Is there anywhere documented how the predictions are returned when 2 or more devices are used? I am asking this because a user will expect to get the same results when testing/predicting with 2 or more devices.

In order to check what is going on I used the same model with 1 and 2 devices as following:

seed_everything(1, workers=True)
trainer = L.Trainer(fast_dev_run=20, devices=1)
out1 = trainer.predict(model=litmodel, dataloaders=dm.test_dataloader())
preds1 = torch.cat(out1)
 
print('\n Using 2 devices \n')

trainer = L.Trainer(fast_dev_run=20, devices=2)
out2 = trainer.predict(model=litmodel, dataloaders=dm.test_dataloader())
preds2 = torch.cat(out2)

print(torch.all(preds1 == preds2))  # This sould be True.

However I am getting the following output:

Seed set to 1
GPU available: True (cuda), used: True
TPU available: False, using: 0 TPU cores
IPU available: False, using: 0 IPUs
HPU available: False, using: 0 HPUs
Running in `fast_dev_run` mode: will run the requested loop using 20 batch(es).

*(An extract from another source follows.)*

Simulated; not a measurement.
{"subject": "A step of wet etching: the Si–O bond of Si(OH)₂F–OSiH₃, attacked in water by water, helped by H₂SO₄, with 3 further water molecules", "context": "The cluster is a free molecule that stands for one site of SiO₂, with no lattice to hold it. The etchant is met in hot sulfuric acid. Clusters and etchants are crossed systematically, so this needn't be a workable etch, and one step's rate isn't a film's etch rate.", "cluster_smiles": "O[Si:1](O)(F)[O:2][SiH3]", "etchant_smiles": "[OH2:3].OS(O)(=O)=O", "numbered_atoms": "1 is the centre, 2 leaves it, and 3 or an atom like it attacks. Protons on N, O, S and halogens are free to move, so the names are of the starting forms.", "total_charge": 0, "method": {"search": "A learned potential (OrbMol-v2), with a correction for the solvent that we fitted to DFT, searched at random for the complexes, intermediates and saddles, with protons passing directly or by way of the other molecules. It kept only paths on which the named etchant breaks the named bond, though a water may bind the centre too, and which leave the cluster's other bonds whole. So an attack by another of the molecules, on another bond or on a capping group may be faster. Most of that search ran on a quicker network that we taught to copy the potential, which then refined the lowest. All structures are closed shells, so no path by way of radicals, or of the solid's own electrons and holes, was searched.", "structures_and_vibrations": "B3LYP-D4 in PySCF, in a C-PCM continuum of water with SMD's radii (but at least 2 Å for metals), then converged the lowest candidates, followed each saddle downhill to both its ends by relaxations in short steps, and gave the vibrations, by differences of its forces. Its basis is def2-SVP on H to F, and def2-TZVP on heavier atoms without the main groups' f functions, with diffuse functions on N, chalcogens and halogens. Every structure, vibration and energy here is from DFT or beyond. B3LYP-D4 can misjudge two unlike saddles by 30 kJ/mol against ωB97M-V, so one that it passed over may be lower in that method.", "energies": "Final energies are single points by PySCF, in the def2-TZVPD basis with density fitting, in SMD's continuum of water at 25 °C, with SMD18's radii for Br and I and at least 2 Å for each metal. Elements past Kr have def2's scalar-relativistic core potentials, and there is no other relativity, no spin–orbit coupling and no counterpoise correction. The second continuum is C-PCM, with 1.2 times the van der Waals radii (1.32 Å for H, and at least 2.4 Å for metals) and no surface tensions. The values in a vacuum are on the same structures. There most ions with two or more negative charges don't bind their last electrons, which only the basis holds in. CCSD(T) is a composite estimate of its basis limit in a vacuum, with ωB97M-V's solvation energy added: Hartree–Fock in quadruple zeta, MP2's correlation extrapolated from triple and quadruple zeta (both by PySCF), and Psi4's DLPNO-CCSD(T) less its local MP2 in triple zeta, with its normal cut-offs, but for a tight one on pairs and looser ones on triples. The bases are jun-cc-pV(n+d)Z for H, B to F and Al to Cl, cc-pwCVnZ for the d block, and aug-cc-pwCVnZ less its highest diffuse shell for the heavier p block, with core potentials from Cu on. The d block's outer cores and the heavier p block's d shells are correlated, and other cores are frozen. On 14 small reactions of ours, the local approximation was 0.014 eV (0.6% of their mean size) from canonical CCSD(T) on average, and at most 0.04 eV (3%), and bound every complex a little too weakly.", "charges_and_bond_orders": "Charges, Wiberg's bond orders (both in intrinsic atomic orbitals) and frontier levels are ωB97M-V's in SMD. Atoms are numbered by their lines in that point's own structure, and angles are in degrees.", "free_energies": "A free energy adds to each method's energy the zero-point and thermal terms of a rigid rotor and harmonic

Logging and checkpointing is suppressed.
LOCAL_RANK: 0 - CUDA_VISIBLE_DEVICES: [0,1]
Predicting DataLoader 0: 100%|████████████████████████████████████████████████████████████████████████████████████████████████████████████████████████████████| 20/20 [00:10<00:00,  1.96it/s]

 Using 2 devices 

GPU available: True (cuda), used: True
TPU available: False, using: 0 TPU cores
IPU available: False, using: 0 IPUs
HPU available: False, using: 0 HPUs
Running in `fast_dev_run` mode: will run the requested loop using 20 batch(es). Logging and checkpointing is suppressed.
[rank: 0] Seed set to 1
Initializing distributed: GLOBAL_RANK: 0, MEMBER: 1/2
[rank: 1] Seed set to 1
LOCAL_RANK: 0 - CUDA_VISIBLE_DEVICES: [0,1]
Predicting DataLoader 0: 100%|████████████████████████████████████████████████████████████████████████████████████████████████████████████████████████████████| 20/20 [00:10<00:00,  1.94it/s]

 Using 2 devices 

[rank: 1] Seed set to 1
Initializing distributed: GLOBAL_RANK: 1, MEMBER: 2/2
----------------------------------------------------------------------------------------------------
distributed_backend=nccl
All distributed processes registered. Starting with 2 processes
----------------------------------------------------------------------------------------------------

LOCAL_RANK: 0 - CUDA_VISIBLE_DEVICES: [0,1]
LOCAL_RANK: 1 - CUDA_VISIBLE_DEVICES: [0,1]
Predicting DataLoader 0: 100%|████████████████████████████████████████████████████████████████████████████████████████████████████████████████████████████████| 20/20 [00:10<00:00,  1.85it/s]
tensor(False)
tensor(False)

It is unclear from the output on what is going on. I would expect the message “Using 2 devices” to be printed only once. Why is it printed 2 times? The same for the sanity check print(torch.all(preds1 == preds2)).

Can someone what happens under the hood and whether it is safe/straightforward to use 2 or more devices when doing inference?